Seven meetings is intense on any day anywhere. The nature of our visits demands even more than the usual concentration from both speakers and listeners, as we pause after every few sentences to translate from Spanish into English or vice versa. But both our "viajeros" and hosts take the challenge in good stride, committed to share and learn as much as possible in the brief time we have together.
For me, the day's most stimulating meeting was our first, held at a labor union where there are weekly gatherings of the "resistance" movement's leadership, who launched concerted efforts after last summer's military coup to restore the nation to a state of respect for the constitution and democratic convictions.

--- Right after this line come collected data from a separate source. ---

Tetragonal Y6GaC2Pb from first principles

Y6GaC2Pb was derived from Y6GaB2Pb (P4/mmm; itself made from Y3GaC by substitution) by replacing B by C.

LDA: plane-wave DFT (Quantum ESPRESSO), gave the structure
PET-OMAD-S: machine-learned potential, relaxed for itself

Computing times, on virtual CPUs of a shared server
Method | k-points | One run
LDA (Quantum ESPRESSO) | 7×7×3 | 2.3 min on 8 CPUs
TPSS (VASP) | 7×7×3 | not given
PET-OMAD-S | n/a | under 1 s on 1 CPU
One run is the wall time to compute the 10-atom cell from scratch, at fixed geometry with those k-points, plus any analysis of its bands, orbitals and charges, which differs between methods.

The density of states is a broadened average over interpolated bands, and can be 20% or more from the value at the Fermi level itself. The formation energy's elemental references include diamond-cubic C.

The crystal is tetragonal (P4/mmm). Its primitive cell in POSCAR format:
Y6GaC2Pb
1.0
4.7861 0 0
0 4.7861 0
0 0 9.5693
C Ga Y Pb
2 1 6 1
Direct
0.5 0.5 0.2501
0.5 0.5 0.7499
0 0 0
0 0.5 0.2417
0.5 0 0.2417
0.5 0.5 0
0 0.5 0.7583
0.5 0 0.7583
0.5 0.5 0.5
0 0 0.5

Formation energy (eV/atom): LDA gives −0.610, PET-OMAD-S gives −0.603
Volume per atom (Å³): LDA gives 21.92, PET-OMAD-S gives 22.55
Bulk modulus (GPa): PET-OMAD-S gives 78
Density of states within 0.4 eV of E_F (states/eV per atom): LDA gives 0.30

It has no band gap in LDA, and the states at the Fermi level are mainly Y d.

At 0 K, PET-OMAD-S finds no imaginary vibration in a supercell of 40 atoms.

W3CrMo2N6 (R3)

W3CrMo2N6 was built from WMoN2 (R3; itself made from MoN by substitution) by replacing 33.3% of the Mo by Cr in an ordered pattern.

How was it computed?
The geometry is from PBEsol (420 eV cutoff) under symmetry constraints. Values from the machine-learned potential PET-OMat-S and r2SCAN follow a separate relaxation.

Computing times, on virtual CPUs of a shared Intel Xeon (Granite Rapids) server
Method | k-points | One run
PBEsol | 8×8×8 | 1.9 min on 2 CPUs
r2SCAN | 8×8×8 | 2.8 min on 2 CPUs
PET-OMat-S | n/a | under 1 s on 1 CPU
One run is the wall time to compute the 12-atom cell from scratch, at fixed geometry with those k-points, plus any analysis of its bands, orbitals and charges, which differs between methods.

A machine-learned potential finds that this structure, once disturbed, distorts and gains at least 8 meV per atom. The properties listed below are for a state with no moment on Cr. The density of states is a broadened average over interpolated bands, and can be 20% or more from the value at the Fermi level itself.

Where are the atoms?
Trigonal, R3 (No. 146, hexagonal axes), with a = 4.868 Å, c = 16.803 Å
N 9b (0.0054, 0.3439, 0.2518), 9b (0.3402, 0.3324, 0.0815)
Cr 3a (0, 0, 0.6666)
Mo 3a (0, 0, 0.3336), 3a (0, 0, 0.1671)
W 3a (0, 0, 0.9998), 3a (0, 0, 0.8318), 3a (0, 0, 0.5010)

What is known of its stability?
At 0 K, PET-OMat-S finds it unstable, with imaginary vibration in a supercell of 48 atoms (down to 108i cm⁻¹).

What does the calculation predict?
Property | Method and value
Formation energy (eV/atom) | PBEsol gives −0.503, PET-OMat-S gives −0.389, r2SCAN gives −0.367
Volume per atom (Å³) | PBEsol gives 9.58, PET-OMat-S gives 9.84, r2SCAN gives 9.73
Bulk modulus (GPa) | PET-OMat-S gives 334
Density of states within 0.4 eV of E_F (states/eV per atom) | PBEsol gives 0.54, r2SCAN gives 0.53

It has no band gap in PBEsol, and the states at the Fermi level are mainly Cr d, W d and Mo d.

Computed properties of InTeBr (C2/m)

This crystal was modelled from RhTeBr (C2/m; itself a constructed crystal) by replacing Rh by In.

r2SCAN+D3(BJ): meta-GGA DFT (VASP), gave the structure
HSE06+D3(BJ): hybrid DFT (VASP), at the r2SCAN+D3(BJ) geometry
rev-vdW-DF2: plane-wave DFT (VASP), relaxed for itself
TPSS: meta-GGA DFT (VASP), at the r2SCAN+D3(BJ) geometry

Computing times, on virtual CPUs of a shared Intel Xeon server
Method | k-points | One run
r2SCAN+D3(BJ) (VASP) | 10×7×10 | 3.9 min on 16 CPUs
rev-vdW-DF2 (VASP) | 10×7×10 | 2.9 min on 4 CPUs
TPSS (VASP) | 10×7×10 | 12 min on 4 CPUs
rMS-RPBEl (VASP) | 10×7×10 | 14 min on 4 CPUs
HSE06+D3(BJ) (VASP) | 6×4×6 | 33 min on 16 CPUs
One run is the wall time to compute the 6-atom cell from scratch, at fixed geometry with those k-points, plus any analysis of its bands, orbitals and charges, which differs between methods.

Spin-orbit coupling is left out of the properties listed below, though the crystal holds Te. The formation energy's elemental references include the Br2 molecule.

The crystal is monoclinic (C2/m). Its primitive cell in fractional coordinates:
a, b, c = 4.406, 6.807, 7.471 Å; α, β, γ = 112.18°, 107.15°, 90°
Br 0.1381 0.4652 0.2762
Br 0.8619 0.5348 0.7238
In 0.2079 0.1699 0.4157
In 0.7921 0.8301 0.5843
Te 0.3921 0.1012 0.7841
Te 0.6079 0.8988 0.2159

In has 1 Br at 2.57 and 3 Te at 2.85 to 2.87 Å.

Property | Method and value
Band gap (eV) | r2SCAN+D3(BJ) gives 1.20, HSE06+D3(BJ) gives 1.57, rev-vdW-DF2 gives 0.80, TPSS gives 1.01
Formation energy (eV/atom) | r2SCAN+D3(BJ) gives −0.768, rev-vdW-DF2 gives −0.623
Volume per atom (Å³) | r2SCAN+D3(BJ) gives 32.78, rev-vdW-DF2 gives 32.42
Harmonic-mean electron mass (m_e) | r2SCAN+D3(BJ) gives 0.469, rev-vdW-DF2 gives 0.622, TPSS gives 0.473
Harmonic-mean hole mass (m_e) | r2SCAN+D3(BJ) gives 0.74, rev-vdW-DF2 gives 0.69, TPSS gives 0.72

In r2SCAN+D3(BJ) the gap is indirect; the valence edge is mainly Te p; the conduction edge is mainly In s and Te p.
Computed properties of MoTa2VC3 (R3m)

This crystal was modelled from TiTa2VC3 (R3m; itself made from Ta4C3 by substitution) by replacing Ti by Mo.

Structure relaxed by r2SCAN in a DFT program. Relaxed separately: the hybrid HSE06.

Computing times, on virtual CPUs of a shared AMD EPYC server
Method | k-points | One run
r2SCAN | 14×14×14 | 3.1 min on 1 CPU
HSE06 | 11×11×11 | 70 s on 12 CPUs
One run is the wall time to compute the 7-atom cell from scratch, at fixed geometry with those k-points, plus any analysis of its bands, orbitals and charges, which differs between methods.

The formation energy's elemental references include diamond-cubic C. The resistivity is only the part that phonons cause in a perfect, ordered crystal, by the Boltzmann equation with harmonic phonons and no thermal expansion. In tests, half of 74 compounds measured 1.1 to 2 times r2SCAN's value, or 1.2 to 2.1 times PBEsol's, in part from their defects. A quarter measured more, carbides often several times as much, and a few about a third less than was computed. Spin-orbit coupling is left out, and can matter with Ta: in tests with Ta, W, Re, Ir and Pt, leaving it out put the resistivity 4 to 36% low. With a mean free path under about 3 nm a real metal's resistivity begins to saturate. That is left out, and may be why PBEsol puts titanium's and vanadium's about 25% high. Vanadium's is 60% high in r2SCAN, which makes its coupling too strong. The mean over directions is the inverse of the mean conductivity, and is near a polycrystal's value. HSE06 tends to make a metal's bands too wide and its moments too large, so a GGA is often nearer to measurement.

data_MoTa2VC3
_symmetry_space_group_name_H-M 'R3m'
_symmetry_Int_Tables_number 160
_cell_length_a 3.064
_cell_length_b 3.064
_cell_length_c 29.478
_cell_angle_alpha 90
_cell_angle_beta 90
_cell_angle_gamma 120
loop_
_atom_site_label
_atom_site_fract_x
_atom_site_fract_y
_atom_site_fract_z
C1 0 0 0.5086
C2 0 0 0.9917
C3 0 0 0.0852
Mo1 0 0 0.6209
V1 0 0 0.21
Ta1 0 0 0.3717
Ta2 0 0 0.7969

At 0 K, r2SCAN finds no imaginary vibration in a supercell of 875 atoms.

Property | r2SCAN | HSE06
Formation energy (eV/atom) | −0.511 | −0.506
Volume per atom (Å³) | 11.41 | 11.25
Resistivity from phonons at 300 K (mean over directions), in μΩ cm | 66.8 | n/a

It has no band gap in r2SCAN, and the states at the Fermi level are mainly Mo d, V d and Ta d. It has none in HSE06 either.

Computed properties of Y2SbTe (P4/mmm)

This crystal was derived from In2SbTe (P4/mmm) by replacing In by Y.

Structure relaxed by r2SCAN in our DFT code. Relaxed separately: the hybrid HSE06 (our DFT code).

Computing times, on virtual CPUs of a shared Intel Xeon server
Method | k-points | One run
r2SCAN (our DFT code) | 9×9×7 | 45 s on 1 CPU
TM (VASP) | 9×9×7 | not given
HSE06 (our DFT code) | 7×7×6 | 97 s on 4 CPUs
One run is the wall time to compute the 4-atom cell from scratch, at fixed geometry with those k-points, plus any analysis of its bands, orbitals and charges, which differs between methods.

The plasma energy is the unscreened one, from the bands' slopes on the Fermi surface, which was sampled on a fine grid of its own, and not on the k-mesh. It is not the plasmon's energy, which is shifted by transitions between bands. Among metals that have been measured, Drude fits to optical data mostly come within 10% of such values for simple and noble metals. They are up to about 40% lower for transition metals and their compounds, and lower still for strongly correlated ones. The mean over directions is a root mean square. The resistivity is only the part that phonons cause in a perfect, ordered crystal, by the Boltzmann equation with harmonic phonons and no thermal expansion. In tests, half of 74 compounds measured 1.1 to 2 times r2SCAN's value, or 1.2 to 2.1 times PBEsol's, in part from their defects. A quarter measured more, carbides often several times as much, and a few about a third less than was computed. The mean over directions is the inverse of the mean conductivity, and is near a polycrystal's value. HSE06 tends to make a metal's bands too wide and its moments too large, so a GGA is often nearer to measurement.

The crystal is tetragonal (P4/mmm). Its primitive cell in POSCAR format:
Y2SbTe
1.0
4.373 0 0
0 4.373 0
0 0 6.1805
Y Sb Te
2 1 1
Direct
0 0 0
0.5 0.5 0.5
0 0 0.5
0.5 0.5 0

At 0 K, r2SCAN finds no imaginary vibration in a supercell of 72 atoms.

Formation energy (eV/atom): r2SCAN gives −1.524, HSE06 gives −1.515
Volume per atom (Å³): r2SCAN gives 29.55, HSE06 gives 29.19
Resistivity from phonons at 300 K (mean over directions), in μΩ cm: r2SCAN gives 23.8
Drude plasma energy (mean over directions), in eV: r2SCAN gives 4.40

It has no band gap in r2SCAN, and the states at the Fermi level are mainly Y d. It has none in HSE06 either.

It is never easy to hear harsh critique of one's own government, but the spokesman for the Honduran Resistance Movement expressed the conviction that either tacitly or overtly the U.S. government lent support for the coup that deposed the democratically elected president and installed a puppet of the army and police forces.
In one way or another, all the groups we visited are involved in the struggle to protect and defend human rights. One of our hosts spoke of threatening phone calls received by his wife in just the past couple of days. Leaders of a youth resistance movement talked of anti-coup demonstrations at which an old woman was brutally beaten, and of other instances where corpses were found after resistance movement participants were "disappeared" at the hands of the ruling regime. Despite the resistance forces' commitment to non-violence, the toll of torture, murder and disappearances mounts daily.
While most of the day's meetings would be regarded by some as "political" in nature, we were reminded by the president and two other ordained ministers of the Honduran Christian Lutheran Church that their holistic mission is deeply pastoral, theological and one of service to the "least of these" throughout this Central American nation where a young church has established over a dozen congregations and mission outposts. In this land where both the Roman Catholic cardinal and pastors of evangelical and Pentecostal mega-churches have publicly sided with the perpetrators of the military coup, the Lutherans may be the church to watch as its influence and impact in proclaiming the Gospel grows in stunning measure day by day.